Videos Help Students Understand
One of the main benefits of using videos for learning purposes is that they help the students understand the subject matter better than text could. This is because videos foster a personal connection that the students are unlikely to find in any book regardless of how well it is written. When you use videos as a learning aid, you can be guaranteed that your students will comprehend more simply because of the human connection that video brings to the learning experience.
This is why videos are employed in teaching a foreign language.
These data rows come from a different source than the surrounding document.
Calculated properties

With GGA-PBE, we obtain for monoclinic RuPdNi2Ge4 [Pm] (under biaxial strain of +1.5% in the (100) plane) a density of states within about 0.2 eV of the Fermi level of 0.409 states/eV per atom, an energy relative to the unstrained cell of 2.679 meV/atom and a mean in-plane stress, positive in tension of 2.022 GPa.

With GGA-PBEsol, we obtain for rhombohedral CoFeC4 [R-3m] a density of states within about 0.2 eV of the Fermi level of 0.658 states/eV per atom.

With GGA-PBEsol, we obtain for tetragonal TiNbRu2 [P4/mmm] (under biaxial strain of +2% in the (001) plane) a density of states within about 0.2 eV of the Fermi level of 0.920 states/eV per atom, a mean Fermi velocity of 3.478 10⁵ m/s, an energy relative to the unstrained cell of 9.472 meV/atom and a mean in-plane stress, positive in tension of 5.859 GPa.

With rSCAN, we obtain for hcp Ru [P63/mmc] (at 12 GPa) a density of states within about 0.2 eV of the Fermi level of 0.751 states/eV per atom.

Calculations on PtCu5 [Cmmm] (+1% uniaxial strain along [001]) with r²SCAN yield a density of states within about 0.2 eV of the Fermi level of 0.294 states/eV per atom, an energy relative to the unstrained cell of 0.382 meV/atom and a uniaxial stress, positive in tension of 1.117 GPa.

With GGA-PBE, we obtain for tetragonal Sc2Ru3Cu3C2 [P4mm] a density of states within about 0.2 eV of the Fermi level of 0.423 states/eV per atom.

Calculations on Cu2CdSnO4 [P-3m1] (at 16 GPa) with r²SCAN yield a density of states within about 0.2 eV of the Fermi level of 0.285 states/eV per atom, a spin polarisation near the Fermi level of -63.86 % and a largest spin moment on one atom of 0.187 μB.

With LDA, we obtain for a two-dimensional (2D) nanosheet of TiSSe a density of states within about 0.2 eV of the Fermi level of 0.287 states/eV per atom.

Emma Dunn, a foreign language teacher advocates for videos as a teaching aid since she says, “Students learn best when they hear new languages on repeat”. With videos, her students are able to watch her speak the language they are trying to learn, engaging all their senses and therefore helping them learn faster and in their own time.
Seeing their teacher speak the language on camera is not just crucial to their understanding of the new language, but it also keeps then engaged. And any foreign language teacher will tell you that without engagement, a foreign language class is likely to fall apart very quickly.
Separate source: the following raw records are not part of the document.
Simulation summary

| Formula | Symmetry | Case | Functional | Result |
|---|---|---|---|---|
| rhombohedral Cu2 Ga1 Rh1 Sc4(101̄0) | No. 166 | 4.0 Å thick layer | r2SCAN+D3(BJ) | theoretical energy band gap 0.00 eV |
| Mg4Pd5Au4 | P-1 | In substituting for Pd (next to 3 Au, 5 Mg and 4 Pd), 1 in 10 | DFT-r2SCAN | mean density of states in a window of roughly ±0.4 eV centred on EF 0.305 states/eV per atom |
| trigonal Se10 Sn4 Zr1 | No. 164 | neutral selenium vacancy (V_Se) (site 4 of 5), simulation box of 45 atoms | HSE06+D3(BJ) | theoretical largest energy gap near the Fermi level 0.914 eV; theoretical energy gap between occupied and unoccupied states 0.914 eV |
| orthorhombic As1 Li1 Sr1 | No. 62 | - | r2SCAN+rVV10 | E_f -1.22 eV atom⁻¹ |
| AlB2-type ScZn₂ | - | - | DFT-r2SCAN | a-axis lattice constant 4.307 angstrom; lattice parameter c 3.193 angstrom |
| orthorhombic As2 Ga1 In1(010) | No. 26 | 14.4 Å thick layer | MGGAC | electron affinity 3.92 eV |
| trigonal V2 W1(101̄0) | No. 164 | 3.7 Å thick layer | r2SCAN+D3(BJ) | mean density of states in a window of roughly ±0.2 eV centred on EF 1.173 states/eV per atom |
| triclinic B1 Cd1 Li1 O3(110) | No. 2 | 8.8 Å thick layer | SevenNet-0 (machine-learned potential) | surface formation energy 0.77 J/m^2 |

Opportunity for Self-Study
As our foreign language example points out, one of the other main advantages of using videos clips in teaching is that the students are far likely to engage with the content even when the teacher is not around. Once the video on a particular subject is recorded, the teacher can then share the video with the class, allowing them to go over the course material on their own time.
Therefore, if there is a section of the course that the student was unable to understand during the class, they can easily go over it again. Yet, this opportunity for self-study also creates room for further improvement, giving the student the opportunity to ask and find answers to questions in the course. In an age where in-person classroom is becoming less and less desirable, the potential for self-study that video brings becomes crucial to how we educate and learn.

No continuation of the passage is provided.